There is no morally or intellectually persuasive handwriting on that wall and, to the extent there are some scrawls in some places, well, it’s a pretty big wall and there’s room to get it right. The decision of the District Court today, and the context of increasing illumination about the extent to which the pernicious “state secrets” arguments have been abusively and deceptively advanced in the service of plainly unconstitutional and egregious secret programs, may and should foreshadow a judicial awakening and a reinvigoration of respect for the obligation of the courts to say “what the law is”. We have seen nods in such directions in some other recent Federal decisions in areas as similar as the First Amendment ramifications of the Patriot Act and specious denials of reality concerning “state secret” governmental claims. Perhaps here, too.

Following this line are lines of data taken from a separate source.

Simulation summary

With scalar-relativistic Hartree-Fock, we obtain for an isolated pair of neutral Si and Ca atoms (lowest electronic state found, relative to the separate atoms) (remark: not checked against measurements) an interaction energy at a separation of 1.6 Å of 10.04 eV, an interaction energy at a separation of 1.8 Å of 5.878 eV, an interaction energy at a separation of 2 Å of 2.953 eV, an interaction energy at a separation of 2.2 Å of 0.728 eV and an interaction energy at a separation of 2.4 Å of -0.496 eV.
Calculations on an isolated neutral Be–Zr atom pair (lowest electronic state found, relative to the separated-atom limit) with scalar-relativistic ωB97M-V (remark: not checked against measurements) yield an interaction energy at a separation of 0.1 Å of 10963.4 eV, an interaction energy at a separation of 0.125 Å of 7564.4 eV, an interaction energy at a separation of 0.15 Å of 5465.1 eV, an interaction energy at a separation of 0.2 Å of 3174.2 eV, an interaction energy at a separation of 0.25 Å of 2056.7 eV and an interaction energy at a separation of 0.3 Å of 1417.7 eV.
Calculations on an isolated neutral Al–Rh atom pair (lowest electronic state found, relative to the separated-atom limit) with scalar-relativistic PBE0 (remark: not checked against measurements) yield an interaction energy at a separation of 0.5 Å of 1109.9 eV, an interaction energy at a separation of 0.6 Å of 630.4 eV, an interaction energy at a separation of 0.7 Å of 380.9 eV, an interaction energy at a separation of 0.8 Å of 238.5 eV, an interaction energy at a separation of 0.9 Å of 150.8 eV and an interaction energy at a separation of 1 Å of 94.44 eV.
With scalar-relativistic MP2, we obtain for an isolated neutral He–Tc atom pair (lowest electronic state found, relative to the separated-atom limit) (remark: not checked against measurements) an interaction energy at a separation of 0.07 Å of 10160.8 eV, an interaction energy at a separation of 0.1 Å of 5924.7 eV, an interaction energy at a separation of 0.125 Å of 4095.9 eV, an interaction energy at a separation of 0.15 Å of 2966.7 eV, an interaction energy at a separation of 0.2 Å of 1732.5 eV and an interaction energy at a separation of 0.25 Å of 1125.2 eV.
Calculations on an isolated neutral Sb–La atom pair (lowest electronic state found, relative to the separated-atom limit) with scalar-relativistic r2SCAN (remark: not checked against measurements; r2SCAN's free La atom has a configuration that isn't the lowest in CCSD(T)) yield an interaction energy at a separation of 1.2 Å of 145.6 eV, an interaction energy at a separation of 1.3 Å of 101.5 eV, an interaction energy at a separation of 1.4 Å of 71.02 eV, an interaction energy at a separation of 1.5 Å of 49.46 eV, an interaction energy at a separation of 1.6 Å of 33.99 eV and an interaction energy at a separation of 1.8 Å of 15.33 eV.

I commend the Judge for the courage to do his job here, and even view (and commend) the limitations on the scope of the issues deemed ripe for decision as being consistent with the judicial function as described in the structure of the Constitution. These other issues, left “open” at this point of this litigation, may and should be viewed as “reserved” for future consideration and not presumed to be about to be reversed. This is an encouraging step forward from the cowardly rationalizations of those post-9/11 jurists whose writings are the ones on that wall, waiting to be revisited.
OT on the FISA court: James Robertson has spoken about it. Way down in the second half, they get around to Bradbury’s view of the surveillance.
It looks like a pretty good decision on the state secrets aspect of FISA, though. The statutory basis for that part of the ruling seems pretty strong.